With the publication of The Distant Lover in 1982, Hein gained international recognition as one of the most influential German writers of his generation. Critics have almost universally acclaimed Hein's use of subtext in The Distant Lover to effectively convey the scope of repression and alienation imposed by a socialist system. Reviewers have also praised Hein's ability to effectively penetrate the psychology of the female narrator in this work. The True Story of Ah Q was not received as warmly by critics. Many commentators—while praising the drama for effectively conveying the state of revolution across cultural boundaries—negatively assessed the social and political development in the play as static and flat. Hein was also criticized for presenting The Knights of the Round Table as an allegory instead of as a more direct portrayal of socialist decay. His detractors have argued that the subtle nuance was unnecessary as there were no restrictions on literary expression in Germany in 1989. The Tango Player gained considerable critical attention for its clever use of subtext to depict the images of apathy and self-imprisonment that have become common in Hein's fiction. Certain reviewers have compared this novel to Franz Kafka's The Trial. However, some critics have complained that the novel's resolution is empty and incomplete.
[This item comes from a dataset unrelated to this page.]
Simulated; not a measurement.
{"formula": "Sr2Pt3ZnGe4", "space_group": "P-4m2", "property": "optical response and colour of a metal", "method": {"name": "r²SCAN", "program": "dft", "known_error": "In our tests on 21 metals, its reflectance near 633 nm missed the measured one by 4 percentage points in the median, but by 19 to 28 in copper, TiN and AuAl₂, and in an earlier test by 38 in VN."}, "notes": ["The spectrum is that of independent particles, without local fields or spin–orbit coupling. The free electrons' damping isn't calculated, but taken as 0.1 eV. The transitions between bands are smeared by 0.1 eV, and their lifetimes, which would smooth peaks and dips, are left out.", "A reflectance is a flat surface's at normal incidence, and the colour is that of its mirror reflection in daylight. They and ε are means over polarisations. The film is free-standing and has that mean ε, and the sunlight is AM1.5G. The sphere is far smaller than the wavelength, and a value for a range is a mean over photon energy.", "The lowest plasmon is taken as the first energy at which ε₁ rises through zero with an ε₂ under 2, or under 5 if that zero is sharp. The strongest peak of energy loss can lie far higher. Over 8 eV ε₁ often grazes zero, so the plasmon can be many eV wide, and another zero could have counted. Its energy hasn't been tested against measurement."], "structure": {"cell": {"a": 4.39, "c": 10.24}, "sites": [["Sr", "2g", 0, 0.5, 0.2504], ["Pt", "1a", 0, 0, 0], ["Pt", "2g", 0, 0.5, 0.6205], ["Zn", "1b", 0.5, 0.5, 0], ["Ge", "1c", 0.5, 0.5, 0.5], ["Ge", "1d", 0, 0, 0.5], ["Ge", "2g", 0, 0.5, 0.8669]], "relaxed_in": "r²SCAN", "starting_structure": "a calculated one from the Alexandria database"}, "values": {"unscreened_plasma_energy_of_free_electrons_eV": 4.93, "least_unscreened_plasma_energy_over_polarisations_eV": 3.69, "polarisation_of_plasmon_and_onset": "across c", "lowest_plasmon_eV": 13.76, "interband_onset_eV": null, "reflectance_percent": {"450 nm": 52, "550 nm": 50, "633 nm": 58, "650 nm": 58}, "permittivity_at_633_nm": {"ε1": -6.3, "ε2": 14}, "interband_ε2": {"0.5 eV": 67, "0.75 eV": 37, "1 eV": 26, "1.25 eV": 18, "1.5 eV": 17, "2 eV": 13, "3 eV": 7.3, "5 eV": 6.8}, "plasmonic_quality_−ε1/ε2_at_633_nm": 0.44, "colour_CIELAB": {"L*": 78, "a*": 5, "b*": 2, "C*": 5}, "sunlight_absorbed_by_an_opaque_piece_percent": 38, "daylight_through_a_10_nm_film_percent": 36, "width_of_hyperbolic_range_eV": 0.0, "absorption_of_a_small_sphere_in_water_um2_per_um3": {"400 to 700 nm": 26, "700 to 1350 nm": 6.4}, "mean_interband_ε2_from_800_to_2500_nm": 29}, "ground_state": {"method": "r²SCAN", "program": "dft", "energy_above_hull_meV_per_atom": 11, "magnetic_order": "none"}, "notes_on_the_results": {"notes": ["The free electrons' plasma energy is 4.93 eV (5.4 across c and 3.7 along c). The plasmon is given for light polarised across c, where the crystal conducts best. That polarisation's ε₁ first rises through zero at 2.32 eV, but with an ε₂ of 11 that is too damped to count as a plasmon. The lowest zero that is sharp, or has little loss, is the plasmon at 13.76 eV. By axis, the lowest plasmons are: none under 8 eV (a zero at 2.32 eV is too damped) across c and 3.05 eV along c.", "Up to 8 eV, the mean ε₂ of the transitions between bands has a local peak of 7.5 at 5.7 eV. For light polarised across c, the ε₂ of the transitions between bands is already over 1 at 0.3 eV, the lowest energy that is looked at, so no onset is given. A clear window, in which it stays under 1 just above the plasmon, is looked for only where the plasmon lies under 5 eV.", "At 633 nm, depending on the polarisation, it reflects 55% across c and 64% along c, a contrast of 9 points.", "The absorption of a small sphere of it in water has no strong, clear peak between 0.5 and 5 eV, but rises to 53 μm² per μm³ by 5 eV. The sphere's plasmon needs ε₁ near −3.5 and a small ε₂.", "From 3.06 eV to 3.58 eV, ε₁ is negative for one polarisation and positive for another, and that is the widest of several such stretches. But to count as hyperbolic it has to be larger in size than ε₂ in both, and no such range is 0.05 eV wide. Within that stretch it comes nearest at 3.16 eV, where ε is −3.1 + 7.1i across c and 1.6 + 3.7i along c."]}, "run_times": {"this_property": ["r²SCAN single point with independent-particle optics (10 atoms, 294 k-points, 147-point k-mesh for the optics, 157 bands, k·p interpolation between the k-points): 1.9 min on 4 vCPUs (AMD EPYC)."]}}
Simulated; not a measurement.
{"formula": "CuMg2AlSe4", "space_group": "I-42m", "property": "point defect", "of": {"defect": "Li on Mg's site"}, "method": {"name": "r²SCAN supercell at one k-point, searched from several starting structures in PBEsol, corrected for its size, and set against HSE06's band edges", "program": "VASP 6.6.1, with our DFT code for the band edges and the permittivity, and pydefect 0.10.1 for the correction", "known_error": "Twenty-four acceptors' levels were 0.26 eV from measured ones on average, and mostly too deep; formation energies were 0.5 eV off for Schottky and Frenkel pairs, nearly all in halides, and a like calculation of neutral oxygen vacancies was 0.8 eV off."}, "notes": ["Charges from +1 to −1 were calculated, in a supercell of 48 atoms whose images lie 10.8 Å apart. There, at one mean-value k-point, away from Γ, VASP relaxed nine defect structures with PBEsol, and then, with r²SCAN, the best at each charge that the defect held. A relaxation stops, often at its first step in the second functional, once it is predicted to gain under 4 meV more in the first or 8 meV in the second, and that gain is counted. One that runs out of steps may have up to 50 meV left. The size correction (after Kumagai and Oba) uses a static permittivity of 7.5 to 7.7 by axis.", "The remaining notes are on the crystal's structure and ground state.", "r²SCAN puts Cu's and Ag's filled d levels too high, so such a compound's gap is typically 0.6 to 1.1 eV too narrow, and can close."], "caution": "Some of these results are doubtful; see the notes after them.", "structure": {"cell": {"a": 5.767, "c": 11.493}, "sites": [["Cu", "2a", 0, 0, 0], ["Mg", "4d", 0, 0.5, 0.25], ["Al", "2b", 0, 0, 0.5], ["Se", "8i", 0.2457, 0.2457, 0.3844]], "relaxed_in": "r²SCAN", "starting_structure": "a calculated one from the Alexandria database"}, "values": {"host_band_gap_eV": 2.72, "stable_charges": [0, -1], "transition_levels": [{"charges": "0/-1", "above_valence_band_eV": 0.89, "below_conduction_band_eV": 1.82}], "formation_energy_with_fermi_level_at_valence_band_top_eV": {"0": 0.57, "-1": 1.47}, "formation_energy_with_fermi_level_in_mid_gap_eV": 0.11, "growth_for_these_energies": {"favours_the_defect": "most", "chemical_potentials_from_elements_at_0_K_eV": {"Li": -2.42, "Mg": -2.89}, "in_equilibrium_with": ["the phases into which the crystal would decompose, in its place", "solid MgSe from the Materials Project", "solid CuAlSe₂ from the Materials Project", "solid Cu₂AlSe₃ from OQMD", "solid LiAlSe₂ from the Materials Project"]}, "unpaired_electrons": {"0": 1, "-1": 0}}, "ground_state": {"method": "r²SCAN", "program": "our DFT code", "energy_above_hull_meV_per_atom": 18, "magnetic_order": "none"}, "notes_on_the_results": {"notes": ["Aligned by the mean electrostatic potential, HSE06's valence-band top lies 0.74 eV below r²SCAN's, and its conduction-band bottom 0.04 eV above r²SCAN's, whose gap is 1.94 eV with the supercell's settings. Unless it is said below, a deep level stays put while those edges move, so its depth changes by that edge's shift.", "At a charge of −1, it has 4 Se at 2.50 Å, where Mg had 4 Se at 2.56 Å. At a charge of 0, with one unpaired electron and 57% of the atoms' spin on four Cu, it has 4 Se at 2.50 Å, where Mg had 4 Se at 2.56 Å.", "These energies put the crystal 18 meV per atom above its competing phases of other formulas, which is within the functional's error, so it is taken as level with them, which narrows the chemical potentials' range or fixes them.", "The following capture's numbers are only for information, and aren't settled, since its level may in truth be shallow. At a charge of 0 the defect can capture an electron from the conduction-band bottom, which frees 1.82 eV. The atoms then move, by 0.5 amu^½ Å in mass-weighted distance, and give 0.09 eV to phonons, so the emission peaks at 1.74 eV. Of that relaxation, 0.08 eV is the correction for the cell's size, mostly for the ions' polarisation beyond it. The motion and its forces are only those within the cell. They relax too little within the cell for the phonons' energy to be told from noise, but by a classical estimate the band is 0.16 eV wide at half its height at 300 K. As it came, that energy is 33 meV, for a Huang–Rhys factor of 2.6, which is only for information. The two states' parabolas cross 8.7 eV up, which is the classical barrier to capture without light. Any error in HSE06's gap passes into these energies.", "With the Fermi level less than 1.25 eV below the conduction-band bottom its energy is below zero, so it would form until it had pushed the Fermi level back.", "The depth of the level (0/−1) is nearly all the valence-band top's move to HSE06's and the size correction, so it may in truth be shallow. Only the nearest neighbours are listed, so longer bonds may be left out. HSE06 often makes so wide a gap too narrow, by a few tenths of an eV or, in the widest, by over 2 eV, so levels may lie further from one edge or both than is given, and one just inside the true gap may be missed. The edges' error also passes into the formation energies of charged states, and of those with a shallow or localised carrier."]}, "run_times": {"this_property": ["Our DFT code, r²SCAN single point (8 atoms, 75 k-points): 10 s on 4 vCPUs (AMD EPYC).", "Our DFT code, HSE06 single point with band energies (8 atoms, 75 k-points, bands at 2 k-points): 40 s on 16 vCPUs (AMD EPYC).", "Our DFT code, r²SCAN single point with band energies (8 atoms, 5×5×5 k-mesh, bands at 4 k-points): 11 s on 4 vCPUs (AMD EPYC).", "Our DFT code, r²SCAN DFPT Γ-point phonons, permittivity and Born charges with their ground state (8 atoms, 75 k-points, further k-points of its own for the field's response): 34 s on 16 vCPUs (AMD EPYC).", "pydefect, finite-size charge corrections, 18 runs: 2 to 4 s each on 4 vCPUs (AMD EPYC), summing to 49 s.", "Its runs, timed or not, include those on the perfect crystal, and any on an element, but not those behind its hull of competing phases."]}}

Despite the success of The Tango Player, Hein's highly controversial The Napoleon Game received decidedly mixed reviews. Some have argued that the novel lacks significant themes and direction. Others have disagreed with that assessment, praising the novel for peering into the void of ideology left by capitalism. Many critics have disapproved of Hein's picture of Western values and were angered by the monstrous representation of capitalism in the character Wörle. After the publication of The Napoleon Game, critics have noted a less subtle depiction of the political messages in Hein's works. Randow, for example, has been almost universally condemned by reviewers as a boring, aggravating, and overly didactic work. Additionally, Right from the Start was considered to be a disappointment by critics who had expected Hein's post-unification literature to be more openly critical of the fallen regime. Some critics have viewed the work to be autobiographical, as certain aspects of Daniel's life share similarities with Hein's childhood. The book has been praised for its convincing description of the world from a child's perspective and for the objective quality of its narrative. Willenbrock has been recognized for its ability to express German sentiment, despite the fact that some critics have faulted the plot for its integration of irrelevant tangents. Hein's essays and speeches have been noted as the work of an artist dedicated to improving society as a whole. Critics have argued that the self-contradictory quality in certain speeches and the disillusionment over a failed socialist system has prompted Hein to redirect his negativity towards Western society and capitalism. Though certain groups have assessed Hein's work as outdated and relevant only to the German culture, the majority of reviewers have deemed Hein's writings to be appealing to a universal audience.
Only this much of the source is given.